Naturally, I didn't take a comedy website at their word (although the articles are known for being about weird true things) and did some research of my own. Funnily enough, the dilution of olive oil does illegally occur quite frequently in Europe, in particular in Spain and Italy, and the process is called adulteration. Researcher Tom Mueller from The New Yorker estimates that only about 40% of olive oil labeled extra virgin actually meets that specification due to adulteration. In 1981, rapeseed oil adulterated with an industrial lubricant was passed off as olive oil in Spain, resulting in the deaths of over 700 people. Fortunately, today most adulteration only passes off inferior but safe oils as extra virgin olive oil. Because of this large level of corruption, Italy attempted to pass a law in 2007 requiring olive oil claiming to be Italian to have the farm and press of origin on the label. The EU disagreed with this law, stating that such requirements should be voluntary, and today the law states that olive oil may be sold as Italian even if it only contains a fraction of olive oil produced in Italy. Although an interesting allegation, I was unable to find any information linking the Italian mob to this adulteration process.

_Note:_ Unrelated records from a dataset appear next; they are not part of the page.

H -0.43 4.246 15.108
H 10.251 0.988 15.242
H 0.814 5.676 15.206
H 7.214 1.05 15.273
H 3.905 4.618 15.288
H 8.688 5.705 15.277
H -2.671 8.398 15.297
H 7.231 8.649 15.27
H 2.078 9.507 15.279
C 2.071 1.823 15.613
F -0.874 3.434 15.599
H 2.892 2.534 15.78
H 1.125 2.317 15.858
H 2.213 0.972 16.284

A slab (1 C, 1 F, 47 H, 68 N, 1 O and 45 Si atoms), relaxed in r2SCAN+rVV10 with the first 60 atoms held:
163
Lattice="13.1581 0 0 -6.5791 11.3953 0 0 0 25" pbc="T T F"
H 10.907 0.976 6
H 6.859 1.361 6
H 1.971 1.461 6
H 4.328 4.775 6
H 0.28 5.159 6
H 8.55 5.26 6
H -2.251 8.573 6
H 6.859 8.958 6
H 1.971 9.058 6
H 4.546 1.866 6.36
H -0.657 2.727 6.36
H 9.269 3.005 6.359
H -2.033 5.664 6.36
H 5.922 6.525 6.36
H 2.689 6.803 6.359
H 4.546 9.463 6.36
H -0.657 10.323 6.36
H -3.89 10.602 6.359
N 8.772 0 7.197
Si 10.487 0.212 7.197
Si 7.731 1.379 7.197
Si 1.52 2.207 7.197
N -0.203 2.392 7.197
N 4.609 2.426 7.197
N 8.752 2.779 7.197
N 2.193 3.798 7.197
Si 3.908 4.011 7.197
Si 1.152 5.177 7.197
Si 8.099 6.006 7.197
N -1.97 6.225 7.197
N 6.376 6.191 7.197
N 2.173 6.577 7.197
N -4.386 7.597 7.197
Si -2.672 7.809 7.197
Si 7.731 8.975 7.197
Si 1.52 9.804 7.197
N -0.203 9.989 7.197
N 4.609 10.023 7.197
N -4.406 10.375 7.197
N 4.386 0 8.649
N 10.985 1.02 8.649
N 1.97 1.372 8.649
N 6.783 1.406 8.649
Si 5.059 1.591 8.649
Si -1.152 2.42 8.649
Si 9.251 3.586 8.649
N -2.193 3.799 8.649
N 4.406 4.818 8.649
N 0.203 5.205 8.649
N 8.549 5.171 8.649
Si -1.52 5.389 8.649
Si 5.427 6.218 8.649
Si 2.672 7.384 8.649
N 4.386 7.597 8.649
N -2.173 8.617 8.649
N 1.97 8.969 8.649
N 6.782 9.003 8.649
Si 5.059 9.188 8.649
Si -1.152 10.017 8.649
Si -3.908 11.183 8.649
N 8.772 0 10.128
Si 10.493 0.2 10.102
Si 7.74 1.389 10.099
Si 1.507 2.212 10.095
N -0.218 2.387 10.099
N 4.614 2.415 10.092
N 8.762 2.791 10.094
N 2.192 3.802 10.13
Si 3.912 4.002 10.099
Si 1.158 5.192 10.102
Si 8.087 6.006 10.101
N -1.96 6.21 10.096
N 6.361 6.187 10.093
N 2.18 6.592 10.095
N -4.384 7.595 10.125
Si -2.665 7.796 10.102
Si 7.738 8.984 10.101
Si 1.504 9.806 10.101
N -0.221 9.991 10.096
N 4.618 10.011 10.094
N -4.404 10.392 10.097
N 6.791 1.415 11.549
Si 5.073 1.584 11.546
N 6.793 9 11.547
N 10.982 1.004 11.556
N 1.971 1.389 11.551
Si -1.161 2.398 11.564
Si 9.251 3.598 11.555
N 4.409 4.806 11.551
N 0.216 5.215 11.558
N 8.538 5.171 11.551
Si -1.505 5.385 11.56
Si 5.419 6.211 11.555
Si 2.669 7.405 11.555
N 4.386 7.599 11.648
N -2.173 8.603 11.553
N 1.951 8.975 11.554
Si 5.078 9.188 11.558
Si -1.167 10.004 11.558
Si -3.92 11.193 11.562
N 4.38 0.001 11.657
N -2.186 3.794 11.658
N 4.568 2.468 12.923
N 8.748 2.725 12.935
N 6.424 6.21 12.936
N -2.011 6.259 12.939
N 2.169 6.532 12.936
N -0.16 10.006 12.937
N 4.577 10.064 12.935
N -4.453 10.337 12.936
Si 10.471 0.229 13.024
Si 7.721 1.362 13.009
Si 1.546 2.238 12.982
N -0.145 2.385 12.951
Si 3.903 4.042 13.016
Si 1.139 5.173 13.022
Si 8.121 6.005 13.013
Si -2.686 7.831 13.019
Si 7.711 8.952 13.018
Si 1.536 9.803 13.019
N 2.198 3.81 13.181
N 8.771 7.594 13.166
N 2.183 11.394 13.17
H 9.511 2.669 13.613
H -2.435 5.627 13.621
H 2.923 6.503 13.624
H 6.099 6.914 13.605
H -0.518 10.655 13.637
H 4.338 1.823 13.67
H -0.514 3.016 13.664
H 4.229 9.432 13.655
H -3.777 10.397 13.695
O 2.022 1.372 14.35
N 10.865 1.144 14.434
N 6.723 1.316 14.43
N 4.346 4.936 14.418
N 0.146 5.094 14.43
N 8.688 5.177 14.419
N -2.253 8.728 14.431
N 6.707 8.827 14.419
N 2.096 8.98 14.429
H 6.179 2.15 14.616
H 8.392 4.219 14.55
H 5.312 5.195 14.556
H -0.536 5.829 14.558
H 1.77 8.038 14.591
H -1.269 8.893 14.597
H 6.171 9.654 14.649
H 11.84 1.172 14.705
H 0.923 0.467 14.99
H 10.318 0.851 15.236
H 7.243 8.557 15.236
H 7.236 1.042 15.259
H 3.861 4.738 15.28
H 0.636 4.886 15.289
H 8.624 5.709 15.277
H -2.725 8.428 15.274
H 2.097 9.53 15.277
H 3.403 2.55 15.387
F 0.284 0.128 15.635
C 2.481 1.988 15.554
H 1.724 2.662 15.971
H 2.675 1.189 16.272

My newfound knowledge of olive oil adulteration has complicated my idea of incorporating olive oil into my daily diet upon returning home from Italy. I want to work to be healthier, but I'm not equipped with the skills to determine what is real and what isn't, especially if companies can label their oil as Italian olive oil even if it contains only a small amount of olive oil produced in Italy. I wish I had ordered more than two small bottles from La Pievuccia.